With my Muslim sisters.

Studying stories that we’d all known all our lives.

Explored through the lens of the other.

Unlike the Jewish textual studies I’ve come to criticize in my current exploration of Jewish communities today, which are so focused on source sheets that lived experience seems far—this was real. It was embodied. It was experiential. It was a sisterhood, coming together to discuss how the texts that guide our lives also guide the lives of our sisters.

Together we uncovered the story of our foremothers, Sarah and Hagar, and their rift. We discussed the moments of desperation, fear and sadness that occur when there’s a sense of scarcity. We learned the stories, sure. But we explored how they relate to our worlds.

When I selected the next workshop for its title, “Feminine Power in Storytelling”, I was unaware that I was heading into yet another text-based Chavruta [paired-study] session. This time, we uncovered and compared the story of Moses, taking refuge in the Nile river as a small baby, followed by his sister, and adopted by Pharoah’s family. In the Koran, it’s Pharaoh’s wife; in the Torah, it’s Pharaoh’s daughter. My group of four women marveled at the small differences—like that in the Koran Moses’s sister Miriam is told by her mother to follow the baby along the Nile; while in the Torah she takes her own initiative. But more than those differences, we explored our commonalities—like the unshakeable faith, displayed by Miriam, by Moses’s mother, by Hagar, by Sarah, that reminds us that no matter how events shake out, there is always a promise from God at the end of the tunnel.

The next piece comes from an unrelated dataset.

Computed values

| crystal | space group | system | functional | lattice thermal conductivity along the most conductive direction at 750 K (BTE, r2SCAN) [W/m·K] | isotopically pure average lattice thermal conductivity at 750 K (r2SCAN, BTE) [W/m·K] | 4ph scattering rate Γ$_{4ph}$ normalised by the total rate for heat-carrying modes at 750 K (BTE with r2SCAN force constants) [%] | thermal-conductivity-weighted median phonon mean free path at 750 K from r2SCAN BTE calculations [nm] | aa component of the lattice thermal conductivity tensor at 750 K (BTE with r2SCAN force constants) [W/m·K] | κ$_{lat}$,b (750 K, BTE, r2SCAN) [W/m·K] |
|---|---|---|---|---|---|---|---|---|---|
| SrCaSn | Pnma | temperature: 750 | r2SCAN+rVV10 | 0.94 | 0.87 | 20.0 | 10.2 | 0.80 | 0.94 |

We ran B3LYP-D4/C-PCM with no outer waters on the monoanion [Ru(C2O4)2(H2O)2]⁻ in water solution (octahedral, doublet, ligand bound by 4 carboxyl O; ligand, in any protonation state: oxalate) and found that its highest harmonic vibrational frequency is 3790 cm⁻¹.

After our study, we heard the texts chanted in the original Arabic and Hebrew. As a special treat, in both the Koran and Torah, we were introduced to modern versions, poetry that did not sugar-coat the struggles of these matriarchal women, describing Hagar’s thirst in the desert, Miriam’s faith along the riverbank, and the feminine power we continue to carry within ourselves.

The pièce de résistance was the afternoon prayer. Two women stepped forward. One, in front of a sea of prayer rugs. The other, before a mass of Jewish women clutching sheets with the Mincha Prayer written on them. We began.

Ashrei Yoshvei Veitecha”—happy are the ones who dwell in the house of God, chanted the women on one side.

Moments later, as we stepped into the silent Amidah prayer, our Muslim sisters began the chant, the Muslim call to prayer.

Prostrate on the ground, they continued to pray as we bent our knees and bowed in the Amidah.

The same God. The same prayer. Different words. Different traditions.

We completed our Amidah and began the Kedusha, singing “Holy, Holy, Holy,” sounding the call of the angels, as our Muslim sisters continued in their prayer on their sacred rugs.

And then, we came together. “Oseh Shalom Bimromav,” “He who makes peace in the heavens,” we chanted, blessing the One above and all of us below.

In that final Kaddish, I looked at the woman to my left and smiled. Her blue headscarf didn’t look that different from the ones worn by my mothers and sisters. Her voice sounded like mine when I go deep into a prayer.

And although I know that perhaps we each have our own sense of the Divine, I knew that we are both on the same search, the same journey, the same prayer as we continue into finding truth as women thirsting for connection to the Divine.


Two women at the "Communicating Contradictions: Lean In, Rise Up, Jump In, and Listen!" workshop. Heba Macksoud of South Brunswick N.J. (right) sought advice after verbal bullying twice in one week. Photo credit: Amy Stone.

Two women at the “Communicating Contradictions: Lean In, Rise Up, Jump In, and Listen!” workshop. Heba Macksoud of South Brunswick N.J. (right) sought advice after verbal bullying twice in one week. Photo credit: Amy Stone.

Conflict in SOSS (Both the Predictable and the Unpredicted)
by Amy Stone

Oh, man. Oh, woman. Oh, Sisterhood of Salaam Shalom (SOSS). This Muslim-Jewish business is a minefield.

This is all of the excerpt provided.